Andrew: You write, “I still don’t know where you want the uncertainty to show up;” I want the uncertainty to show up in a posterior distribution for continuous parameters, as described in my books.
Mayo: You write, “I want the uncertainty to show up in a posterior distribution for continuous parameters”. Let’s see if I have this right. You would report the posterior probabilities that a model was adequate for a goal. Yes? Now you have also said you are a falsificationist. So is your falsification rule to move from a low enough posterior probability in the adequacy of a model, to the falsity of a claim that the model of is adequate (for the goal). And would high enough posterior in the adequacy of a model translate into something like, not being able to falsify its adequacy or perhaps, accepting it as adequate (the latter would not be falsificationist, but might be more sensible than the former). Or are you no longer falsificationist-leaning.
Andrew: No, I would not “report the posterior probabilities that a model was adequate for a goal.” That makes no sense to me. I would report the posterior distribution of parameters and make probabilistic predictions within a model.
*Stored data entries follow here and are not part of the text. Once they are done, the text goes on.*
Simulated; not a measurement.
{"formula": "CaAgAu2Ga", "space_group": "I-4m2", "property": "Bader charges", "method": {"name": "r²SCAN, with Bader's analysis of the density", "program": "our DFT code", "known_error": "In our tests on over 100 crystals, our DFT code's and VASP's mean charges of an element differed by 0.01 e in the median, and by about 0.3 e at most, in perchlorates, where our DFT code's match a calculation with all the electrons."}, "notes": ["A Bader charge is not an oxidation state: in a salt it's usually smaller, and in an alloy it also counts how the atoms share the space.", "Our own script averages the atoms' charges, and gives any maximum of the density on a bond between two like atoms of a non-metal or metalloid to those atoms.", "Electrons between the atoms, as in an electride, count as an atom's unless the density has a maximum there.", "The values leave out spin–orbit coupling."], "structure": {"cell": {"a": 4.031, "c": 12.863}, "sites": [["Ca", "2a", 0, 0, 0], ["Ag", "2c", 0, 0.5, 0.25], ["Au", "4e", 0, 0, 0.3948], ["Ga", "2d", 0, 0.5, 0.75]], "relaxed_in": "r²SCAN", "starting_structure": "a calculated one from the Alexandria database"}, "values": {"mean_charges_e": {"Ca": 1.48, "Ag": -0.06, "Au": -0.91, "Ga": 0.42}, "mean_basin_volumes_Å3": {"Ca": 14.1, "Ag": 19.6, "Au": 27.0, "Ga": 16.8}}, "ground_state": {"method": "r²SCAN", "program": "our DFT code", "energy_above_hull_meV_per_atom": 79, "magnetic_order": "none"}, "run_times": {"this_property": ["Our DFT code, r²SCAN single point with Bader charges (5 atoms, 864 k-points): 23 s on 4 vCPUs (Intel Xeon)."]}}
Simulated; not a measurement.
{"formula": "Pd7Cu2Au3", "space_group": "Fmmm", "property": "plasma frequency and Fermi velocity", "method": {"name": "r²SCAN", "program": "The DFT code and BoltzTraP2 26.3.1", "known_error": "In our tests on 28 metals, its plasma frequencies missed the measured ones by 13% in the median and were mostly too high, most of all in the magnets Fe and FeSn, at 1.7 and 2.6 times the measured."}, "notes": ["BoltzTraP2 interpolated the bands from 11197 irreducible k-points. The sums over the Fermi surface are at 300 K, without spin–orbit coupling. The plasma frequency is Drude's, unscreened. All electrons are taken to have one mean free path λ, which isn't calculated. Correlations that make electrons heavier are left out."], "structure": {"cell": {"a": 5.494, "b": 7.981, "c": 16.474}, "sites": [["Pd", "4a", 0, 0, 0], ["Pd", "8f", 0.25, 0.25, 0.25], ["Pd", "16j", 0.25, 0.25, 0.0852], ["Cu", "8i", 0, 0, 0.3338], ["Au", "4b", 0, 0, 0.5], ["Au", "8i", 0, 0, 0.1695]], "relaxed_in": "r²SCAN", "starting_structure": "a calculated one from the Alexandria database"}, "values": {"plasma_frequency_eV": 4.84, "rms_fermi_velocity_1e5_m_per_s": 4.73, "resistivity_times_mean_free_path_1e-16_ohm_m2": 11.7, "lowest_plasma_frequency_eV": 4.43, "highest_plasma_frequency_eV": 5.1, "resistivity_times_mean_free_path_along_best_axis_1e-16_ohm_m2": 9.76, "resistivity_times_mean_free_path_along_worst_axis_1e-16_ohm_m2": 14.9}, "ground_state": {"method": "r²SCAN", "program": "dft", "energy_above_hull_meV_per_atom": 11, "magnetic_order": "none"}, "notes_on_the_results": {"notes": ["The plasma frequency is 5.10 eV along a, 4.95 along c and 4.43 along b, with a root mean square of 4.84. On their own k-mesh, these sums have 0.60 states per eV and atom at the Fermi level.", "The resistivity times λ is 9.76 × 10⁻¹⁶ Ω m² along a, 11.4 along c and 14.9 along b, with a harmonic mean of 11.7."]}, "run_times": {"this_property": ["r²SCAN single point with band energies, 32 runs (12 atoms, 256 k-points): from 9 s (bands at 77 k-points) to 55 s (bands at 700 k-points) on 16 vCPUs, summing to 17 min.", "BoltzTraP2, band interpolation and Boltzmann transport, 4 runs (12 atoms, 12 bands): from 11 s (77 irreducible k-points) to 28 s (1,407 irreducible k-points) on 4 vCPUs (AMD EPYC), summing to 65 s.", "BoltzTraP2, band interpolation and Boltzmann transport, 2 runs (12 atoms, 12 bands): 65 s (3,982 irreducible k-points) and 7.0 min (11,197 irreducible k-points) on 32 vCPUs (Intel Xeon).", "Together these used 8.8 vCPU-hours."]}}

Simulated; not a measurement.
{"formula": "Cu2Au4AlSn", "space_group": "R-3m", "property": "electric field gradients and quadrupole couplings", "method": {"name": "r²SCAN", "program": "dft", "known_error": "In our tests on 74 crystals, 83 quadrupole couplings of various elements lay typically 10% from the measured ones, and within 25% four times in five, though small ones can be far off."}, "notes": ["The gradients are for atoms at rest. Vzz is the tensor's principal value of largest size. A coupling is the size of eQVzz/h, for the isotope's tabulated quadrupole moment Q (Stone, IAEA, INDC(NDS)-0833, 2021). A site's number counts its element's sites in the structure's order. The gradients are calculated with harder PAW data than usual, which can change the gradients at elements other than Au by about a tenth.", "Spin–orbit coupling is left out, which can move the gradients at and beside Au and Sn. In our tests it moved some heavy elements' by next to nothing, and Bi's in Bi₂Se₃ by over half."], "caution": "Some of these results are doubtful; see the notes after them.", "structure": {"cell": {"a": 4.469, "c": 22.81}, "sites": [["Cu", "6c", 0, 0, 0.2515], ["Au", "6c", 0, 0, 0.1143], ["Au", "6c", 0, 0, 0.3687], ["Al", "3a", 0, 0, 0], ["Sn", "3b", 0, 0, 0.5]], "relaxed_in": "r²SCAN", "starting_structure": "a calculated one from the Alexandria database"}, "values": {"sites": {"Cu": {"Vzz_1e21_V_per_m2": 0.76, "asymmetry": 0.0, "isotope": "63Cu", "quadrupole_coupling_size_MHz": 4.03, "highest_NQR_line_MHz": 2.01}, "Al": {"Vzz_1e21_V_per_m2": -0.41, "asymmetry": 0.0, "isotope": "27Al", "quadrupole_coupling_size_MHz": 1.46, "highest_NQR_line_MHz": 0.438}, "Sn": {"Vzz_1e21_V_per_m2": 6.11, "asymmetry": 0.0}}}, "ground_state": {"method": "r²SCAN", "program": "dft", "energy_above_hull_meV_per_atom": 71, "magnetic_order": "none"}, "notes_on_the_results": {"notes": ["At Au1, a coarser mesh of k-points changes the gradient by 7%.", "At Au2, a coarser mesh of k-points changes the gradient by 12%.", "By Löwdin's projections, Au1's d orbitals hold 9.69 electrons, and dxy + dx²−y² − (dxz + dyz)/2 − dz² is +0.02, with z along the axis of Vzz; Au2's d orbitals hold 9.69 electrons, and dxy + dx²−y² − (dxz + dyz)/2 − dz² is −0.02, with z along the axis of Vzz. These counts move charge from anions to cations, so they compare only between sites with like neighbours, and to about 0.03 electron. A positive imbalance makes Vzz more positive, but uneven p orbitals, which aren't counted, often outweigh it.", "At Cu, Al and Sn, a coarser mesh of k-points may change the gradient by up to a quarter, or by 0.04 × 10²¹ V/m² where it is small."]}, "run_times": {"this_property": ["r²SCAN single point with electric field gradients (8 atoms, 2,916 k-points, 800 eV cutoff): 37 s on 16 vCPUs (AMD EPYC).", "r²SCAN single point with electric field gradients (8 atoms, 1,372 k-points, 800 eV cutoff): 59 s on 4 vCPUs (AMD EPYC).", "r²SCAN single point (8 atoms, 864 k-points): 28 s on 4 vCPUs (AMD EPYC).", "Together these used 16 vCPU-minutes."]}}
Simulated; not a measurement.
{"formula": "Ba3NpNb2O9", "space_group": "P-3m1", "property": "band gap", "method": {"name": "HSE06, without phonons or spin–orbit coupling", "program": "dft", "known_error": "In our tests HSE06 left no gap in two magnets that are measured to have one of about 1 eV or more."}, "notes": ["The calculation keeps the crystal's symmetry, so it could miss a gap that needs orbitals or charges to order, or atoms to pair.", "Spin–orbit coupling, which is left out, can open a gap in a partly filled 4d or 5d shell.", "The remaining notes are on the crystal's structure and ground state.", "A partly filled 5f shell has several states in r²SCAN, and a calculation can end in one that is up to 0.1 eV per atom above the lowest, with another gap and another ranking of the magnetic orders.", "The ground state's moments on neptunium are the spins alone, without the orbital moments that spin–orbit coupling brings. The real moments on neptunium, and their order, may be quite different, or they may vanish.", "Without a U, r²SCAN can turn an insulating oxide or halide with moments into a metal.", "r²SCAN can give a metal moments that are too large, or that the real one lacks, and can choose the wrong order."], "caution": "The crystal's structure or ground state is in some doubt; see the notes after the results.", "structure": {"cell": {"a": 5.948, "c": 7.319}, "sites": [["Ba", "1a", 0, 0, 0], ["Ba", "2d", "1/3", "2/3", 0.3261], ["Np", "1b", 0, 0, 0.5], ["Nb", "2d", "1/3", "2/3", 0.8444], ["O", "3e", 0.5, 0, 0], ["O", "6i", 0.1735, 0.8265, 0.68]], "relaxed_in": "r²SCAN", "starting_structure": "a calculated one from the Alexandria database"}, "values": {"band_gap_eV": 0.0}, "ground_state": {"method": "r²SCAN", "program": "dft", "energy_above_hull_meV_per_atom": 39, "band_gap_eV": 0.0, "band_gap_with_spin_orbit_eV": 0.0, "magnetic_order": "antiferromagnetic"}, "notes_on_the_results": {"notes": ["The remaining notes are on the crystal's structure and ground state.", "The ground state's Fermi level lies about 0.7 eV above a gap of about 0.7 eV, with 4 electrons between them for every 30 atoms. r²SCAN puts the filled 5f levels of neptunium too high and the empty ones too low, which can close a gap.", "Spin–orbit coupling takes the ground state's density of states at the Fermi level from 0.29 to 0.37 per eV per atom."]}, "run_times": {"this_property": ["HSE06 single point with band energies (30 atoms, 50 k-points, bands at 6 k-points, spin-polarised): 23 min on 32 vCPUs (Intel Xeon).", "PBEsol+U single point, 3 runs (30 atoms, 9 k-points, spin-polarised): 38 to 46 s each on 4 vCPUs (Intel Xeon), summing to 2.1 min.", "PBEsol+U search for the lowest filling of the orbitals (30 atoms, 9 k-points, spin-polarised, light settings): 3.1 min on 4 vCPUs (Intel Xeon).", "HSE06 single point with band energies, with its SCF unconverged, 4 runs (30 atoms, 50 k-points, bands at 6 k-points, spin-polarised): 3.5 to 10 min each on 32 vCPUs (Intel Xeon), summing to 28 min.", "Together these used 28 vCPU-hours."]}}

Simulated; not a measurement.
{"formula": "TiV5Ir2", "space_group": "P-4m2", "property": "plasma frequency and Fermi velocity", "method": {"name": "r²SCAN", "program": "The DFT code and BoltzTraP2 26.3.1", "known_error": "In our tests on 28 metals, its plasma frequencies missed the measured ones by 13% in the median and were mostly too high, most of all in the magnets Fe and FeSn, at 1.7 and 2.6 times the measured."}, "notes": ["BoltzTraP2 interpolated the bands from 180 irreducible k-points. The sums over the Fermi surface are at 300 K, without spin–orbit coupling. The plasma frequency is Drude's, unscreened. All electrons are taken to have one mean free path λ, which isn't calculated. Correlations that make electrons heavier are left out."], "structure": {"cell": {"a": 4.788, "c": 4.802}, "sites": [["Ti", "1a", 0, 0, 0], ["V", "1d", 0, 0, 0.5], ["V", "4k", 0.2515, 0.5, 0.2485], ["Ir", "2g", 0, 0.5, 0.7458]], "relaxed_in": "r²SCAN", "starting_structure": "a calculated one from the Open Quantum Materials Database"}, "values": {"plasma_frequency_eV": 3.79, "rms_fermi_velocity_1e5_m_per_s": 3.65, "resistivity_times_mean_free_path_1e-16_ohm_m2": 13.3, "lowest_plasma_frequency_eV": 3.68, "highest_plasma_frequency_eV": 4.02, "resistivity_times_mean_free_path_along_best_axis_1e-16_ohm_m2": 11.9, "resistivity_times_mean_free_path_along_worst_axis_1e-16_ohm_m2": 14.1}, "ground_state": {"method": "r²SCAN", "program": "dft", "energy_above_hull_meV_per_atom": 20, "magnetic_order": "none"}, "notes_on_the_results": {"notes": ["The plasma frequency is 3.68 eV in the ab plane and 4.02 along c, with a root mean square of 3.79. On their own k-mesh, these sums have 0.57 states per eV and atom at the Fermi level.", "The resistivity times λ is 14.1 × 10⁻¹⁶ Ω m² in the ab plane and 11.9 along c, with a harmonic mean of 13.3."]}, "run_times": {"this_property": ["r²SCAN single point with band energies, 2 runs (8 atoms, 392 k-points): 18 s (bands at 75 k-points) and 30 s (bands at 180 k-points) on 4 vCPUs (AMD EPYC).", "r²SCAN single point with band energies (8 atoms, 392 k-points, bands at 320 k-points): 21 s on 16 vCPUs (AMD EPYC).", "BoltzTraP2, band interpolation and Boltzmann transport, 2 runs (8 atoms, 6 bands): 3 s (75 irreducible k-points) and 4 s (180 irreducible k-points) on 4 vCPUs (AMD EPYC).", "Together these used 9.3 vCPU-minutes."]}}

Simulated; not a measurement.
{"formula": "ZnFe2O4", "space_group": "Fd-3m", "property": "the gap in a hybrid made for molecules, with unscreened exchange at long range", "method": {"name": "a long-range corrected hybrid, starting from the crystal as relaxed in r²SCAN+U (U = 2.5 eV on Fe)", "program": "dft", "settings": {"hybrid": "CAM-B3LYP"}, "run_in": "CAM-B3LYP", "as_run": ["The DFT code calculated the crystal as relaxed in r²SCAN+U, with no atom moved and in its magnetic order, in CAM-B3LYP, which has 19% exact exchange at short range and 65% at long range, with parameters fitted to molecules."], "in_general": "CAM-B3LYP (Yanai et al., 2004) and LC-ωPBE (Vydrov and Scuseria, 2006) lack a crystal's screening. Spin–orbit coupling and zero-point motion are left out. Allowing for those, in our tests CAM-B3LYP's gaps were 1 to 3 eV too wide in semiconductors and main-group oxides, and LC-ωPBE's 4 to 5, reaching 5 and 7 with partly filled d shells. CAM-B3LYP was within about 1 eV in alkali halides and alkaline-earth fluorides. The DFT code gives the levels and the moments. Our own scripts find the band edges, taking levels between the k-mesh's points from a like hybrid of shorter range."}, "notes": ["The DFT code calculated the crystal as relaxed in r²SCAN+U, with no atom moved and in its magnetic order, in CAM-B3LYP, which has 19% exact exchange at short range and 65% at long range, with parameters fitted to molecules."], "values": {"band_gap_by_CAM-B3LYP_in_eV": 5.93}, "structure": {"origin_choice": 2, "cell": {"a": 8.449}, "sites": [["Zn", "8a", 0.125, 0.125, 0.125], ["Fe", "16d", 0.5, 0.5, 0.5], ["O", "32e", 0.26, 0.26, 0.26]], "relaxed_in": "r²SCAN+U (U = 2.5 eV on Fe)", "starting_structure": "a measured one from the Crystallography Open Database"}, "notes_on_the_results": {"notes": ["Band gap (CAM-B3LYP): 5.93 eV, indirect. The least direct gap is 5.95 eV. That is in the zone of the magnetic cell, which is twice as large as the crystal's primitive cell and folds its bands. r²SCAN+U's own gap is 1.89 eV, and its least direct gap is 1.91 eV.", "Moments in CAM-B3LYP: Fe 4.06 (4.01 before), O 0.10 to 0.29 (0.10 to 0.28 before) μB, with a net moment of 0.00 μB per formula unit."]}, "run_times": {"this_calculation": ["CAM-B3LYP single point (28 atoms, 32 k-points, spin-polarised): 4.6 min on 16 vCPUs (AMD EPYC).", "The DFT code, double-range-separated hybrid single point with band energies (28 atoms, 32 k-points, bands at 2 k-points, spin-polarised): 4.5 min on 16 vCPUs (Intel Xeon).", "Together these used 2.4 vCPU-hours."]}}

Mayo: Well if you’re going to falsify as a result, you need a rule from these posteriors to infer the predictions are met satisfactorily or not. Else there is no warrant for rejecting/improving the model. That’s the kind of thing significance tests can do. But specifically, with respect to the misleading interpretations of data that you were just listing, it isn’t obvious how they are avoided by you. The data may fit these hypotheses swimmingly. Anyhow, this is not the place to discuss this further. In signing off, I just want to record my objection to (mis)portraying statistical tests and other error statistical methods as flawed because of some blatant, age-old misuses or misleading language, like “demonstrate” (flaws that are at least detectable and self-correctable by these same methods, whereas they might remain hidden by other methods now in use). [Those examples should not even be regarded as seeking evidence but at best colorful and often pseudoscientific interpretations.] When the Higgs particle physicists found their 2 and 3 standard deviation effects were disappearing with new data—just to mention a recent example from my blog—they did not say the flaw was with the p-values! They tightened up their analyses and made them more demanding. They didn’t report posterior distributions for the properties of the Higgs, but they were able to make inferences about their values, and identify gaps for further analysis.
For my own take on significance tests see here.
Decisions based on statistical significance testing certainly make life easier. But significance testing doesn’t give us the knowledge we want. It only gives an answer to a question we as researchers never ask — what is the probability of getting the result we have got, assuming that there is no difference between two sets of data (e. g. control group – experimental group, sample – population). On answering the question we really are interested in — how probable and reliable is our hypothesis — it remains silent.